Most businesses and institutions have some form of sexual harassment policy and most of them proclaim “zero tolerance.” But my two cents? I call foul.

Why? Because just because the policy exists doesn’t for a second mean that it’s worth the paper it’s written on. In order for any policy to be valid it has to be enforced and if it’s not then it might as well not exist. In my experience “zero tolerance” for sexual harassment usually means no tolerance only if someone actually comes forward and says something and only if there was actually groping involved. But what about that 23 year-old guy who thinks he’s being funny or cute by telling his 16 year-old co-worker to smile more or the supervisor who makes lewd comments because he’s trying to be cool? What about when an employee is asked out repeatedly by a co-worker even when they have clearly stated their disinterest time and time again?
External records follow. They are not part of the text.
Calculated properties

[OFR2] BaAgCuAs2 (space group I-4m2): N(E) within ~0.2 eV of EF = 0.382 states/eV per atom
[vdW-DF2] Ba2HFCl2 (space group P-4m2): K0 = 39 GPa
[hybrid DFT (HSE06)] ordered Sn0.25Ge0.125Si0.625 (space group Cmm2) (remark: doubtful: it includes the strain energy of another functional's geometry): ΔEf = 0.12 eV per atom
[DFT (r2SCAN)] BeZnHgTe3 (space group Cc): mean atomic volume = 28.3 Å³ per atom
[DFT (PBEsol)] AgBSeS (space group Cc): effective mass of electrons = 0.65 m0
[DFT (PBEsol)] NaGaSbH (space group P3m1): elastic tensor component C13 = 12.44 GPa, elastic tensor component C33 = 27.84 GPa, elastic tensor component C44 = 13.28 GPa, isotropic Poisson ratio (VRH) = 0.234, vL (polycrystal) = 3.524 km s⁻¹, transverse elastic wave velocity in the polycrystal = 2.077 km s⁻¹
[hybrid DFT (HSE06)] KAuO (space group I4/mmm): density ρ = 6.266 g/cm³, avg. NN distance rNN = 2.264 Å, cell parameter a = 9.820 Å, unit-cell parameter c = 5.541 Å, average Au-site bond length (2 nearest neighbors) = 2.026 Å
[DFT (r2SCAN)] CaMgZn2In (space group I-4m2), on the lattice of CaMgZn2Al (remark: without LO-TO splitting): maximum zone-center phonon frequency (no LO-TO splitting) = 262 cm-1
[DFT (PBEsol)] KLiSnS2 (space group C2/m): ΔEf = -0.97 eV per atom
[DFT (PBEsol)] Ti4NiCu (space group P4/mmm): (ρλ)_ab = 11.30 10⁻¹⁶ Ω m², product of resistivity and electron mean free path along the c direction = 29.39 10⁻¹⁶ Ω m², isotropic Poisson ratio (VRH) = 0.317, vL (polycrystal) = 6.133 km s⁻¹, transverse elastic wave velocity in the polycrystal = 3.178 km s⁻¹, Debye temperature derived from elastic moduli = 434.5 K
[DFT (PBEsol)] Mg2CdHgSe4 (space group Pm) (remark: doubtful): ε∞ (isotropic average) = 6.530, directionally averaged long-wavelength refractive index = 2.555
[DFT (r2SCAN)] ordered Ta2.5Nb0.5Rh (space group P-4m2): mean atomic volume = 17.0 Å³ per atom
[DFT-LDA] CSe2 (space group Cmce), at 1.5 GPa (remark: without LO-TO splitting): maximum zone-center phonon frequency (no LO-TO splitting) = 1287 cm-1
[hybrid DFT (HSE06)] RbNaAu2SeS (space group Amm2): Γ-point frequency of the computational cell's topmost phonon branch = 337.2 cm-1
[r2SCAN+D3(BJ)] HfZrSnSe6 (space group P312), -1% biaxial strain in the (0001) plane: calculated bandgap = 0.28 eV
[PET-OMAD-S (machine-learned potential)] CaAsN (space group P21/m): K0 = 63 GPa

What about that student who’s been sexually assaulted by a classmate but is still forced to endure the unwanted attention in class because there isn’t any “evidence” of the assault or it happened off-campus? When any of these, or any number of other similar situations, are ignored it completely negates the policy. When the people with the power choose to ignore what happens in their workplace it opens the door for violators of sexual harassment policies to get away with far more than they ever should. And while no one can know everything that goes on I think that everyone has a responsibility to be aware of what is taking place around them. If you see that 16 year-old co-worker quietly slink away from the older man or if you know your friend has been harassed you have an obligation to say something. And furthermore, if you are in a position of power you have an obligation to take all allegations seriously.

The tendency to minimize sexual harassment and assault by tidying it away under the rug in order to maintain a pristine reputation is causing a systemic problem in our society. And “zero tolerance” policies that are not honoured are perpetuating it. The illusion of consequence isn’t enough. The illusion of consequence makes it possible for predators to get away with anything and it makes victims afraid to come forward. Knowing that you’ll be told to keep quiet makes it feel hopeless to even bother trying to seek justice for an attack. And victims not coming forward right away seems to cause a lot of resistance to believing their stories. You see the nasty cycle we’ve created here? There are a lot of things that need to happen in the world to get the epidemic of sexual assault under control but, I think, actually honouring the “zero tolerance” policies we claim to follow will go a long way to helping break the cycle.